Gordius, the King of Phrygia, once tied a knot that no one could untie. It was said that he who solved the riddle of the Gordian Knot would rule all of Asia. So along comes Alexander the Great, who chops the knot to bits with his sword. Just a little different interpretation of the requirements, that's all… and he did end up ruling most of Asia.
Such is the introduction to a truly insightful section of the book The Pragmatic Programmer. The ideas presented in this section, like many great software engineering principles, expand beyond the realm of programming.
Programming in any existing language requires clarity of thought. One significant component of that is the removal (or at least, verification of) assumptions. This idea is equally applicable to any problem we might face in the "real world." When trying to solve such a problem, assumptions can really be the enemy:
If the "box" is the boundary of constraints and conditions, then the trick is to find the box, which may be considerably larger than you think.
The key to solving puzzles is both to recognize the constraints placed on you and to recognize the degrees of freedom you do have, for in those you'll find your solution...
It's not whether you think inside the box or outside the box. The problem lies in finding the box - identifying the real constraints.
This really resonated with me. When given a problem, we are almost never given the full set of real constraints. Most constraints are assumed or imagined, leading us to believe we have a much smaller box. This leads to potentially less effective (and certainly less innovative) solutions.

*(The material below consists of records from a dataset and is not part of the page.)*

According to HSE06, amorphous silicon aluminum oxynitride (Si₀.₅₁Al₀.₄₉O₁.₂₅₅N₀.₃₃₄) (remark: a learned potential made the glass) has a theoretical band gap E_g including band-tail states of 4.936 eV.

At the HSE06 level, amorphous Si62Ta20Mg18 oxynitride with 36% N (remark: a learned potential made the glass) shows a theoretical band gap E_g including band-tail states of 3.444 eV.

According to HSE06, amorphous silicon yttrium oxynitride (Si₀.₆Y₀.₄O₁.₄₄₇N₀.₂₃₆) (remark: a learned potential made the glass) has a theoretical band gap E_g including band-tail states of 4.789 eV.

According to HSE06, a-Si₀.₆₅Al₀.₂₉Ti₀.₀₆Ox (remark: a learned potential made the glass) has a theoretical band gap E_g including band-tail states of 4.820 eV.

At the HSE06 level, a-Si₀.₅₃La₀.₄₇Ox (remark: a learned potential made the glass) shows a theoretical band gap E_g including band-tail states of 5.630 eV.

According to HSE06, a-Si₀.₄₉La₀.₄₆Ti₀.₀₅Ox (remark: a learned potential made the glass) has a theoretical band gap E_g including band-tail states of 5.206 eV.

According to r²SCAN, a-Al₀.₅Si₀.₂₉Ta₀.₂₁Ox (remark: a learned potential made the glass) has a theoretical band gap E_g including band-tail states of 3.807 eV.

According to HSE06, a-Al₀.₄₈Si₀.₄₅Y₀.₀₇Ox (remark: a learned potential made the glass) has a theoretical band gap E_g including band-tail states of 5.666 eV.

At the r²SCAN level, amorphous aluminum-hafnium-oxygen (25 at.% Al, 12.5 at.% Hf and 62.5 at.% O) (remark: a learned potential made the glass) shows a theoretical E_g including band tails of 4.59 eV.

According to HSE06, a-Al₀.₅₉Si₀.₂₃Y₀.₁₈Ox (remark: a learned potential made the glass) has a theoretical band gap E_g including band-tail states of 5.526 eV.

At the HSE06 level, a-SiYAlOx (Si:Y:Al = 76:14:10) (remark: a learned potential made the glass) shows a theoretical band gap E_g including band-tail states of 6.049 eV.

According to r²SCAN, a-Si₀.₆₄Y₀.₃Ti₀.₀₆Ox (remark: a learned potential made the glass) has a theoretical band gap E_g including band-tail states of 3.526 eV.

At the HSE06 level, a-Al₀.₄₂La₀.₄Si₀.₁₈Ox (remark: a learned potential made the glass) shows a theoretical band gap E_g including band-tail states of 5.335 eV.

At the HSE06 level, a-Al₀.₅₄Sr₀.₂₉Si₀.₁₇Ox (remark: a learned potential made the glass) shows a theoretical band gap E_g including band-tail states of 5.138 eV.

According to r²SCAN, amorphous silicon strontium oxynitride (Si₀.₆₉Sr₀.₃₁O₁.₀₆₇N₀.₄₁₅) (remark: a learned potential made the glass) has a theoretical band gap E_g including band-tail states of 3.267 eV.

At the HSE06 level, a-Si₀.₆₇La₀.₃₃Ox (remark: a learned potential made the glass) shows a theoretical band gap E_g including band-tail states of 5.768 eV.

According to HSE06, amorphous aluminum silicon strontium oxynitride (Al₀.₄₇Si₀.₃₈Sr₀.₁₅O₀.₈₅₉N₀.₅₀₄) (remark: a learned potential made the glass) has a theoretical band gap E_g including band-tail states of 4.241 eV.

According to r²SCAN, amorphous WO3 (remark: a learned potential made the glass) has a theoretical E_g including band tails of 2.71 eV.

According to HSE06, amorphous silicon scandium yttrium oxynitride (Si₀.₅₇Sc₀.₂₃Y₀.₂O₁.₁₀₇N₀.₄₅₂) (remark: a learned potential made the glass) has a theoretical band gap E_g including band-tail states of 4.533 eV.

According to HSE06, amorphous silicon tantalum titanium oxynitride (Si₀.₆₉Ta₀.₂₁Ti₀.₁O₁.₃₀₅N₀.₅₃₃) (remark: a learned potential made the glass) has a theoretical band gap E_g including band-tail states of 3.411 eV.

According to HSE06, amorphous Si83Y12La5 oxynitride with 28% N (remark: a learned potential made the glass) has a theoretical band gap E_g including band-tail states of 4.629 eV.

According to HSE06, amorphous Si77Y14Ta9 oxide (remark: a learned potential made the glass) has a theoretical band gap E_g including band-tail states of 5.592 eV.

At the HSE06 level, amorphous silicon strontium oxynitride (Si₀.₆Sr₀.₄O₁.₄₁₅N₀.₁₂₃) (remark: a learned potential made the glass) shows a theoretical band gap E_g including band-tail states of 4.805 eV.

According to HSE06, amorphous Si58Al24Y18 oxide (remark: a learned potential made the glass) has a theoretical band gap E_g including band-tail states of 5.650 eV.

DFT results

compound & symmetry & method & static dielectric constant \\
\hline
Hf2GeSiO8 & #82 & DFT (PBEsol) & 16.1 \\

So what should we do? The authors continue:
When faced with an intractable problem, enumerate all the possible avenues you have before you. Don't dismiss anything, no matter how unusable or stupid it sounds.
This isn't so ground-breaking. It's basically the idea of "brainstorming" that we all learned in elementary school. But the authors go a step further:
Now go through the list and explain why a certain path cannot be taken. Are you sure? Can you prove it?
This step is where I know I have failed in the past. I can generate a list of fantastical ideas, but I know I have been too quick to prune some of the more outlandish ones.
I won't make that mistake again.